Some examples off the top of my head: - We used to compile out strings for log levels we didn't print for space reasons. Space is now no concern and there's the cbmem console, so we leave everything in for better debugging. The remnants of the "compile out" approach, gone for ~10 years, have only been removed within the last two months. - We used to have CBFS with a master header that defined "off limit" regions at the start and end of flash. That's fine as long as you don't regularly write to flash (where you risk blasting away parts of the CBFS structure), but these days we do write to flash, sadly, so there's now a partitioning scheme (fmap), making the master header obsolete. The header is still around, SeaBIOS still can't read FMAP. - We added per-file metadata to CBFS in a compatible way even though the structure is a bit more complicated than it could have been if we hadn't cared about compatibility. - The "read/write registers" code had to change because C compilers like to tighten up their rules around aliasing and volatile types and stuff like that. So we rewrite our macros into functions, with proper types, just so that a newer compiler doesn't break our entire code base. - All that vboot/mboot/bootguard security stuff just was not a thing when coreboot started. It brought in tons of complexity: more flash partitioning, more boot stages, just "tons more code", more memory management (for example, we now have some funky "free last two malloced objects" free() implementation. We got by without free() for 15 years) - Thunderbolt (and USB4) have some pretty arcane requirements on configuration buses. Originally LinuxBoot was supposed to set up only the bare minimum to jump into a kernel. With TBT/USB4 you can forget about that. - More and more external complexity brought in: IOMMUs seem to add a new data structure with every chip generation, ACPI is getting ever more complex (and we can't opt out of that madness or OSes won't boot), ...
So everything changes around us, sometimes in unexpected ways: compilers, interfaces, hardware. It would be a miracle if we didn't have to change to go along with that.
The main reason why you notice that with coreboot but not other firmware is that ancient-UEFI never gets uprevved (and while other firmware, like u-boot, collects firmware build support in their main repo, in products they're still used mostly in a copy&forget model). I just turned down a couple of older (non-coreboot) firmware build processes because they rely on python 2. They're dead, while coreboot isn't.

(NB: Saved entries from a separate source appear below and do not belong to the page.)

{"compound": "CaTiO₃/SrZrO₃ heterojunction, coherently strained to (001)-oriented LaAl₀.₅Y₀.₅O₃", "method": "an ML model of a dielectric-dependent hybrid + SOC", "remark": "this method failed a lab check", "conduction band offset of SrZrO₃ with respect to CaTiO₃ [eV]": 1.60}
Properties predicted by machine learning for possibly hypothetical materials (not calculations):

Formula & Space group & Case & Theory & Result \\
\hline
CaSrCuO3 & C2/m & at 300 K & ML-DFT-r2SCAN & lattice thermal conductivity without isotope scattering 6.7 W/(m·K) \\
tetragonal AgGaS$_2$(101) deposited on cubic PbTe(100) & - & - & ML-r²SCAN+rVV10 with HSE06 band edges & valence band offset of AgGaS$_2$ with respect to PbTe -0.83 eV \\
compound; symmetry; theory; remark; estimated band gap [eV]
K2YGaBr6; R3, #146; ML-HSE06 hybrid DFT; -; 4.16
CaGe5Se6; C2/m, #12; ML-HSE06 hybrid DFT; -; 0.86
Cu2MnGeTe2S2; Fmm2, #42; ML-HSE06 hybrid DFT; -; 0.88
Fe4AlGeO8; Cm, #8; ML-PBE0; -; 1.98
K2ZnSi2O6; P2_1, #4; ML-DD-r²SCANH with spin-orbit coupling; -; 8.25
Fr2AgIBr6; P3m1, #156; ML-HSE06 hybrid DFT; -; 1.30
Sr4Mg5V6O24; I4_122, #98; ML-HSE06 hybrid DFT; -; 4.92
ZnBe2S3; Fdd2, #43; ML-DD-RSH-CAM with spin-orbit coupling; -; 4.74
DyAlInBiSe2S4; P1, #1; ML-G0W0 with spin-orbit coupling; 4f levels left out; 2.39
LiMnCrO4F; P-1, #2; ML-HSE06 hybrid DFT; -; 2.28
Dy2MoO4(SeO3)2; P-1, #2; ML-HSE06 hybrid DFT; 4f levels left out; 4.42
Zr3WN6; I2_13, #199; ML-HSE06 hybrid DFT; -; 2.17
Na4HfTh3N8; R-3m; ML-HSE06 hybrid DFT; -; 0.00
ZnFeMoO4; Imma, #74; ML-HSE06 hybrid DFT; -; 1.39
AuAlSi2O6·H2O; P1; ML-GW (G0W0@r²SCAN); -; 5.30
CsK2TlBr4; P2/m, #10; ML-HSE06 hybrid DFT; -; 4.62
CaCoTe; P4_2/mmc, #131; ML-HSE06 hybrid DFT; -; 0.12
SrTm2S4; Pnma, #62; ML-HSE06+D3; 4f levels left out; 2.70
IrSbSe; Pca2_1, #29; ML-HSE06 with spin-orbit coupling; -; 1.51
KSb3; I4/mcm, #140; ML-HSE06 hybrid DFT; -; 0.64
TlRe3Cl10; C2/m, #12; ML-HSE06 hybrid DFT; -; 2.15
Y6MnSn2S14; P3; ML-HSE06 hybrid DFT; -; 2.59
La3Al2I2; C2/m, #12; ML-HSE06 hybrid DFT; -; 0.00
Be2SeS; P-4m2, #115; ML-GW (G0W0@r²SCAN); -; 4.27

The main reason why it's slightly less painful with Linux (but ask any out-of-tree module maintainer!) is that chip vendors provide open source code for Linux and maintain it whenever they raise the complexity bar a notch or two, and compiler vendors (gcc, clang) are coordinating against Linux (while they usually don't really care about coreboot).
tl;dr: All things considered, we're a pretty small project punching _way_ above our weight, working sometimes against the interests of other parties in the ecosystem who'd prefer to keep things closed that we open. Since (at this time) we can't offload the pain to those who inflict it on us the way Linux is doing, we'll have to bear it.